Bf’s [22M] protective mum is making me [23F] feel uncomfortable
Hiya, just to give some context I (23f) and boyfriend (22M) have been dating for over a year now. We have a very wonderful healthy relationship, spend a lot of time together and are very open with each other and I love him very much. Last summer I met his mum for the first time, but it genuinely seemed from her first look at me, I just felt inside that she did not like me straight away. Since then, I feel like she has not warmed up to me and I don’t really see it getting any warmer. However, my boyfriend always reass
For some time, I get confused to if I’m overthinking or not, or whether she’s too protective to the point it’s quite intimidating. That’s why I’m asking for some advice and some of the stuff I’ve picked up on. I feel like any time I go round to his house to stay, as he’s not allowed at my house to sleepover because my dad is quite old fashioned, I feel so on edge with her and that she’s evaluating me. Sometimes the energy feels so tense and charged I feel incredibly awkward and uncomfortable, I can’t act like myself. Or sometimes when I just try and be myself, she slightly contradicts what I’m saying, little bit over time, it does impact my confidence and security within myself. It makes me feel like a little kid and that I’m not really doing anything right.
My boyfriend and his mum have a really close relationship, he’s even said he’s quite the mummy’s boy, but it’s quite hard to sometimes be in the room with them two. For example, I feel like I’m interrupting them. Or if she’s talking to us, she’ll just look at him mainly not me, so feels like I’m quite excluded out the conversations. Although these are small things, it just picks at me slightly.
Recently, something was brought up between his mum and I, when my boyfriend left the room. We were just having a conversation and she just told me he really loves me and that he has a big heart, and I find it quite awkward to be so open about my feelings around people I’m not so close to, however I responded saying that I love him very much too. Then she started asking that I wouldn’t hurt him? She asked twice, and I was like of course not. I just found this conversation quite strange because it makes me wonder if she is questioning my intentions with him, which is obviously get, because it’s her son, but I just don’t know if she trusts me being with him? She then followed that up with if he ever hurt me, it wouldn’t be done intentionally? Anyways, it’s just made me feel very on edge again. I know what my values and intentions are with him are, and to be asked a question like that makes me think again that I’m not good enough for her for him?

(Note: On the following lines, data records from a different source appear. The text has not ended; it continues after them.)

Relaxed structures: AlB2N3

The amount of In in AlB2N3 was varied, by putting it in place of one Al atom in cells of 48 and 24 atoms. In each cell the atoms and the lattice relaxed.

AlB2N3 (P63mc), relaxed in MS2 (VASP):
{"group": "P6_3mc", "cell": {"a": 2.74, "c": 13.589}, "sites": [["Al", "2b", "1/3", "2/3", 0.5012], ["B", "2b", "1/3", "2/3", 0.1701], ["B", "2b", "1/3", "2/3", 0.8237], ["N", "2b", "1/3", "2/3", 0.0581], ["N", "2b", "1/3", "2/3", 0.3624], ["N", "2b", "1/3", "2/3", 0.7094]]}

AlB2N3 (P63mc), relaxed in sX-LDA (VASP):
{"group": "P6_3mc", "cell": {"a": 2.706, "c": 13.406}, "sites": [["Al", "2b", "1/3", "2/3", 0.5013], ["B", "2b", "1/3", "2/3", 0.1701], ["B", "2b", "1/3", "2/3", 0.824], ["N", "2b", "1/3", "2/3", 0.0575], ["N", "2b", "1/3", "2/3", 0.3628], ["N", "2b", "1/3", "2/3", 0.7093]]}

In substituting for Al in AlB2N3 (P63mc), 12.5% In, relaxed in r2SCAN (our DFT code):
{"group": "P3m1", "cell": {"a": 5.523, "c": 13.753}, "sites": [["Al", "1c", "2/3", "1/3", 0.0014], ["Al", "3d", 0.0011, 0.5005, 0.5044], ["Al", "3d", 0.1667, 0.3334, 0.0011], ["B", "1a", 0, 0, 0.1666], ["B", "1a", 0, 0, 0.8251], ["B", "1c", "2/3", "1/3", 0.3226], ["B", "1c", "2/3", "1/3", 0.673], ["B", "3d", 0.0014, 0.5007, 0.1671], ["B", "3d", 0.1674, 0.3349, 0.3181], ["B", "3d", 0.1675, 0.335, 0.674], ["B", "3d", 0.5006, 0.0011, 0.8257], ["In", "1a", 0, 0, 0.4901], ["N", "1a", 0, 0, 0.0569], ["N", "1a", 0, 0, 0.3453], ["N", "1a", 0, 0, 0.7121], ["N", "1c", "2/3", "1/3", 0.2084], ["N", "1c", "2/3", "1/3", 0.5598], ["N", "1c", "2/3", "1/3", 0.8648], ["N", "3d", 0.0002, 0.5001, 0.362], ["N", "3d", 0.1665, 0.333, 0.8644], ["N", "3d", 0.1689, 0.3377, 0.2059], ["N", "3d", 0.176, 0.352, 0.5653], ["N", "3d", 0.5001, 0.0003, 0.0567], ["N", "3d", 0.5008, 0.0015, 0.7134]]}

In substituting for Al in AlB2N3 (P63mc), 12.5% In, relaxed in PBEsol (our DFT code):
{"group": "P3m1", "cell": {"a": 5.506, "c": 13.781}, "sites": [["Al", "1c", "2/3", "1/3", 0.0009], ["Al", "3d", 0.0009, 0.5005, 0.5036], ["Al", "3d", 0.1667, 0.3334, 0.0007], ["B", "1a", 0, 0, 0.1673], ["B", "1a", 0, 0, 0.8251], ["B", "1c", "2/3", "1/3", 0.3224], ["B", "1c", "2/3", "1/3", 0.6732], ["B", "3d", 0.0012, 0.5006, 0.1677], ["B", "3d", 0.1674, 0.3348, 0.6745], ["B", "3d", 0.1676, 0.3353, 0.3182], ["B", "3d", 0.5005, 0.0011, 0.8256], ["In", "1a", 0, 0, 0.49], ["N", "1a", 0, 0, 0.0577], ["N", "1a", 0, 0, 0.3452], ["N", "1a", 0, 0, 0.7121], ["N", "1c", "2/3", "1/3", 0.2084], ["N", "1c", "2/3", "1/3", 0.5606], ["N", "1c", "2/3", "1/3", 0.864], ["N", "3d", 0.0004, 0.5002, 0.3611], ["N", "3d", 0.1665, 0.333, 0.8636], ["N", "3d", 0.1687, 0.3374, 0.206], ["N", "3d", 0.1759, 0.3518, 0.5659], ["N", "3d", 0.5002, 0.0003, 0.0575], ["N", "3d", 0.5007, 0.0015, 0.7133]]}

In substituting for Al in AlB2N3 (P63mc), 12.5% In, relaxed in LDA (Quantum ESPRESSO):
{"group": "P3m1", "cell": {"a": 5.468, "c": 13.702}, "sites": [["Al", "1c", "2/3", "1/3", 0.0007], ["Al", "3d", 0.001, 0.5005, 0.5033], ["Al", "3d", 0.1667, 0.3334, 0.0005], ["B", "1a", 0, 0, 0.1674], ["B", "1a", 0, 0, 0.8251], ["B", "1c", "2/3", "1/3", 0.3225], ["B", "1c", "2/3", "1/3", 0.6731], ["B", "3d", 0.0011, 0.5005, 0.1678], ["B", "3d", 0.1674, 0.3348, 0.6745], ["B", "3d", 0.1676, 0.3352, 0.3184], ["B", "3d", 0.5005, 0.001, 0.8256], ["In", "1a", 0, 0, 0.4901], ["N", "1a", 0, 0, 0.0578], ["N", "1a", 0, 0, 0.3456], ["N", "1a", 0, 0, 0.7121], ["N", "1c", "2/3", "1/3", 0.2085], ["N", "1c", "2/3", "1/3", 0.5606], ["N", "1c", "2/3", "1/3", 0.8639], ["N", "3d", 0.0004, 0.5002, 0.3611], ["N", "3d", 0.1665, 0.333, 0.8635], ["N", "3d", 0.1687, 0.3373, 0.2061], ["N", "3d", 0.1755, 0.3509, 0.5658], ["N", "3d", 0.5002, 0.0003, 0.0576], ["N", "3d", 0.5007, 0.0014, 0.7132]]}

In substituting for Al in AlB2N3 (P63mc), 12.5% In, relaxed in MS2 (VASP):
{"group": "P3m1", "cell": {"a": 5.505, "c": 13.762}, "sites": [["Al", "1c", "2/3", "1/3", 0.0011], ["Al", "3d", 0.0009, 0.5004, 0.504], ["Al", "3d", 0.1667, 0.3334, 0.0009], ["B", "1a", 0, 0, 0.1671], ["B", "1a", 0, 0, 0.8252], ["B", "1c", "2/3", "1/3", 0.3226], ["B", "1c", "2/3", "1/3", 0.6734], ["B", "3d", 0.0013, 0.5007, 0.1674], ["B", "3d", 0.1674, 0.3349, 0.6746], ["B", "3d", 0.1676, 0.3352, 0.318], ["B", "3d", 0.5006, 0.0011, 0.8258], ["In", "1a", 0, 0, 0.4899], ["N", "1a", 0, 0, 0.0571], ["N", "1a", 0, 0, 0.3446], ["N", "1a", 0, 0, 0.7121], ["N", "1c", "2/3", "1/3", 0.2083], ["N", "1c", "2/3", "1/3", 0.5601], ["N", "1c", "2/3", "1/3", 0.8645], ["N", "3d", 0.0004, 0.5002, 0.3614], ["N", "3d", 0.1665, 0.333, 0.864], ["N", "3d", 0.1689, 0.3378, 0.2057], ["N", "3d", 0.1765, 0.353, 0.5657], ["N", "3d", 0.5002, 0.0003, 0.0569], ["N", "3d", 0.5007, 0.0015, 0.7135]]}

In substituting for Al in AlB2N3 (P63mc), 12.5% In, relaxed in HSE06 (VASP):
{"group": "P3m1", "cell": {"a": 5.5, "c": 13.722}, "sites": [["Al", "1c", "2/3", "1/3", 0.0011], ["Al", "3d", 0.0012, 0.5006, 0.5042], ["Al", "3d", 0.1667, 0.3334, 0.001], ["B", "1a", 0, 0, 0.1672], ["B", "1a", 0, 0, 0.8252], ["B", "1c", "2/3", "1/3", 0.3226], ["B", "1c", "2/3", "1/3", 0.6732], ["B", "3d", 0.0012, 0.5006, 0.1675], ["B", "3d", 0.1675, 0.335, 0.6744], ["B", "3d", 0.1675, 0.3351, 0.3182], ["B", "3d", 0.5005, 0.001, 0.8257], ["In", "1a", 0, 0, 0.4901], ["N", "1a", 0, 0, 0.0571], ["N", "1a", 0, 0, 0.3455], ["N", "1a", 0, 0, 0.712], ["N", "1c", "2/3", "1/3", 0.2083], ["N", "1c", "2/3", "1/3", 0.5599], ["N", "1c", "2/3", "1/3", 0.8644], ["N", "3d", 0.0003, 0.5001, 0.3616], ["N", "3d", 0.1665, 0.333, 0.8639], ["N", "3d", 0.1687, 0.3375, 0.2058], ["N", "3d", 0.1758, 0.3516, 0.5653], ["N", "3d", 0.5002, 0.0003, 0.057], ["N", "3d", 0.5007, 0.0014, 0.7132]]}

In substituting for Al in AlB2N3 (P63mc), 25% In, relaxed in r2SCAN (our DFT code):
24
Lattice="2.7729 0 0 -1.3865 2.4014 0 0 0 27.8077" pbc="T T T"
N 0 1.601 0.607
B 0 1.601 2.12
N 1.386 0.8 2.664
B 1.386 0.8 4.218
N 0 1.601 4.72
In 0 1.601 6.892
N 1.386 0.8 8.107
B 1.386 0.8 9.594
N 0 1.601 10.134
B 0 1.601 11.678
N 1.386 0.8 12.216
Al 1.386 0.8 14.093
N 0 1.601 14.856
B 0 1.601 16.368
N 1.386 0.8 16.914
B 1.386 0.8 18.458
N 0 1.601 18.995
Al 0 1.601 20.872
N 1.386 0.8 21.635
B 1.386 0.8 23.147
N 0 1.601 23.693
B 0 1.601 25.237
N 1.386 0.8 25.774
Al 1.386 0.8 27.651

In substituting for Al in AlB2N3 (P63mc), 25% In, relaxed in PBEsol (our DFT code):
24
Lattice="2.7622 0 0 -1.3811 2.3921 0 0 0 27.8903" pbc="T T T"
N 0 1.595 0.616
B 0 1.595 2.13
N 1.381 0.797 2.668
B 1.381 0.797 4.226
N 0 1.595 4.716
In 0 1.595 6.9
N 1.381 0.797 8.145
B 1.381 0.797 9.633
N 0 1.595 10.169
B 0 1.595 11.717
N 1.381 0.797 12.244
Al 1.381 0.797 14.132
N 0 1.595 14.913
B 0 1.595 16.427
N 1.381 0.797 16.966
B 1.381 0.797 18.514
N 0 1.595 19.041
Al 0 1.595 20.929
N 1.381 0.797 21.709
B 1.381 0.797 23.224
N 0 1.595 23.762
B 0 1.595 25.311
N 1.381 0.797 25.838
Al 1.381 0.797 27.725

In substituting for Al in AlB2N3 (P63mc), 25% In, relaxed in LDA (Quantum ESPRESSO):
24
Lattice="2.743 0 0 -1.3715 2.3755 0 0 0 27.7145" pbc="T T T"
N 0 1.584 0.619
B 0 1.584 2.125
N 1.371 0.792 2.659
B 1.371 0.792 4.209
N 0 1.584 4.696
In 0 1.584 6.856
N 1.371 0.792 8.085
B 1.371 0.792 9.565
N 0 1.584 10.097
B 0 1.584 11.637
N 1.371 0.792 12.16
Al 1.371 0.792 14.035
N 0 1.584 14.815
B 0 1.584 16.321
N 1.371 0.792 16.856
B 1.371 0.792 18.397
N 0 1.584 18.919
Al 0 1.584 20.794
N 1.371 0.792 21.574
B 1.371 0.792 23.08
N 0 1.584 23.615
B 0 1.584 25.156
N 1.371 0.792 25.678
Al 1.371 0.792 27.553

In substituting for Al in AlB2N3 (P63mc), 25% In, relaxed in MS2 (VASP):
24
Lattice="2.7593 0 0 -1.3797 2.3896 0 0 0 27.9051" pbc="T T T"
N 0 1.593 0.59
B 0 1.593 2.108
N 1.38 0.797 2.643
B 1.38 0.797 4.202
N 0 1.593 4.688
In 0 1.593 6.896
N 1.38 0.797 8.165
B 1.38 0.797 9.657
N 0 1.593 10.193
B 0 1.593 11.742
N 1.38 0.797 12.274
Al 1.38 0.797 14.158
N 0 1.593 14.928
B 0 1.593 16.447
N 1.38 0.797 16.985
B 1.38 0.797 18.534
N 0 1.593 19.064
Al 0 1.593 20.947
N 1.38 0.797 21.716
B 1.38 0.797 23.235
N 0 1.593 23.772
B 0 1.593 25.319
N 1.38 0.797 25.848
Al 1.38 0.797 27.727

In substituting for Al in AlB2N3 (P63mc), 25% In, relaxed in HSE06 (VASP):
24
Lattice="2.7642 0 0 -1.3821 2.3939 0 0 0 27.725" pbc="T T T"
N 0 1.596 0.615
B 0 1.596 2.127
N 1.382 0.798 2.665
B 1.382 0.798 4.215
N 0 1.596 4.717
In 0 1.596 6.872
N 1.382 0.798 8.071
B 1.382 0.798 9.561
N 0 1.596 10.092
B 0 1.596 11.635
N 1.382 0.798 12.166
Al 1.382 0.798 14.042
N 0 1.596 14.809
B 0 1.596 16.32
N 1.382 0.798 16.859
B 1.382 0.798 18.401
N 0 1.596 18.932
Al 0 1.596 20.808
N 1.382 0.798 21.574
B 1.382 0.798 23.086
N 0 1.596 23.625
B 0 1.596 25.167
N 1.382 0.798 25.697
Al 1.382 0.798 27.573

I’m trying to detach and focus on our relationship between my boyfriend and I, but I find it very hard to relax and be myself whenever I go round, and quite uncomfortable. It sometimes feels like I’m fighting for a spot to be a perfect girlfriend or I won’t be good enough.
I’m also worried over time it will get worse.
I’ve tried to subtly bring this up to my boyfriend, however he just sees it as her being protective and finds it lucky he has a mum that protective.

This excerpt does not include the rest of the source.